A degree has been proved to be a key to landing a profitable job. A deaf child may have most of these same experiences, but when out looking for a job, especially in this economy, may be hindered by the communication barrier that would exist. if they attended a residential school for the deaf. On the other side of the subject, one may argue that a residential school benefits a deaf child more than an oral school because the child still has a strong connection with their deaf culture.
This is not necessarily true, being that a deaf child may also learn sign language if wanted, but simply not through their oral school. Also, the concept of any deaf relatives can assist in keeping the deaf culture in the family.
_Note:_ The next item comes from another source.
Within PET-OMat-S (machine-learned potential), rhombohedral magnesium zinc sulfide MgZn4S5 (R3m) is found to have a B0 of 66 GPa. Within WC, hexagonal Au2In intermetallic (P6_3/mmc) is found to have a B0 of 138 GPa. tetragonal VW3GeSi7 (I4mm) was studied in PET-OMAD-S (machine-learned potential), where its B0 equals 202 GPa. tetragonal niobium titanium nitride NbTiN2 (P4/mmm) was studied in DFT (r2SCAN), where its B0 equals 311 GPa. NbMoN2 (P63/mmc) was studied in PET-OMAD-S (machine-learned potential), where its B0 equals 318 GPa. In the lab, YPt3B (P4mm) shows a bulk modulus of 185 GPa (synchrotron powder XRD in a diamond anvil cell with He). Within DFT (PBEsol), rhombohedral yttrium platinum boride YPt3B (R-3m) is found to have a B0 of 193 GPa. Within PET-MAD-S 1.6 (machine-learned potential), Ti4CN3 (Pmmm) is found to have a B0 of 252 GPa. Within PET-MAD-S 1.6 (machine-learned potential), orthorhombic In3PAs2 (Cmc2_1) is found to have a B0 of 59 GPa. Within MACE-MPA-0 (machine-learned potential), tetragonal lanthanum barium copper oxide La2Ba2CuO6 (I4/mmm) is found to have a B0 of 93 GPa. Within revPBE, cubic Li3Cd intermetallic (Fm-3m) is found to have a B0 of 21 GPa. Within Stillinger-Weber (force field), Cd3HgZn2Se6 (Cm) is found to have a B0 of 58 GPa. orthorhombic tin silicide Sn3Si5 (Pmm2) was studied in DFT (PBEsol), where its B0 equals 67 GPa. trigonal magnesium cadmium zinc oxide MgCd2ZnO4 (P3m1) was studied in MACE-MPA-0 (machine-learned potential), where its B0 equals 101 GPa. Cd4Al6O12S (I-43m) was studied in DFT (PBE), where its B0 equals 98 GPa. Within PET-OMat-S (machine-learned potential), Ti2Ta2Al5Ni (P4mm) is found to have a B0 of 133 GPa. Within EAM (force field), monoclinic CuCo2 intermetallic (C2/m) is found to have a B0 of 156 GPa. Within vdW-DF, orthorhombic rhodium iridium oxide RhIr3O8 (Cmmm) is found to have a B0 of 240 GPa. Within DFT (PBE), tetragonal aluminum tantalate (I-4m2) is found to have a B0 of 180 GPa. Within MACE-MPA-0 (machine-learned potential), cubic copper indium iridium oxide CuInIr4O8 (F-43m) is found to have a B0 of 133 GPa. In experiments on Co (Fm-3m), the bulk modulus is 182 GPa (300 K). beta-cobalt was studied in DFT (r2SCAN), where its B0 equals 212 GPa. Within MACE-MPA-0 (machine-learned potential), trigonal tungsten molybdenum nitride WMoN2 (P-3m1) is found to have a B0 of 451 GPa. Within SevenNet-0+D3(BJ) (machine-learned potential), SbGaAlN3 (Cc) is found to have a B0 of 127 GPa. Within DFT (PBE), 2H-SiGe (wurtzite-type initial configuration) is found to have a B0 of 75 GPa. Experiment gives ZrO2 (cubic, Fm-3m) a bulk modulus of 239 GPa (film, nanostructure, nanocrystalline, 5-10 nm grains, stabilizer-free, derived from indentation, nanoindentation). cubic zirconia was studied in DFT (PBE), where its B0 equals 236 GPa.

A residential school has some disadvantages of its own. If a hearing parent has a deaf child and sends him or her to a residential school, the parents would also need to learn sign language which, because of the age of the parents may be difficult being that it is harder to learn a language the older one is.
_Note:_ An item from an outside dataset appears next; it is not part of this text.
Calculated properties

compound & space group & case & method & remark & result & experiment \\
\hline
CaInGe & P3m1, no. 156 & - & r2SCAN & - & resistivity from phonons at 300 K (along c) 64.66 μΩ cm; electron-phonon coupling constant λ 1.052; electrons' mean free path at 300 K 3.756 nm & - \\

As a second drawback, a child who is fluent in ASL and is not familiar with English will not be able to successfully be entered into mainstream public school. Entering one’s deaf child into an oral school may have its various disadvantages such as limited avaliability or a distancing from deaf culture, but considering the advantages of enrolling a child into an oral school outweighs enrolling a child into a residential school.
It is plain to see that although the students will be less exposed to deaf culture, parents of deaf children should send their kids to an oral school for two main reasons. First, learning how to assimilate with the majority of the population could help further their experience in life and, importantly, they graduate with a higher reading level than kids who graduate from a residential school.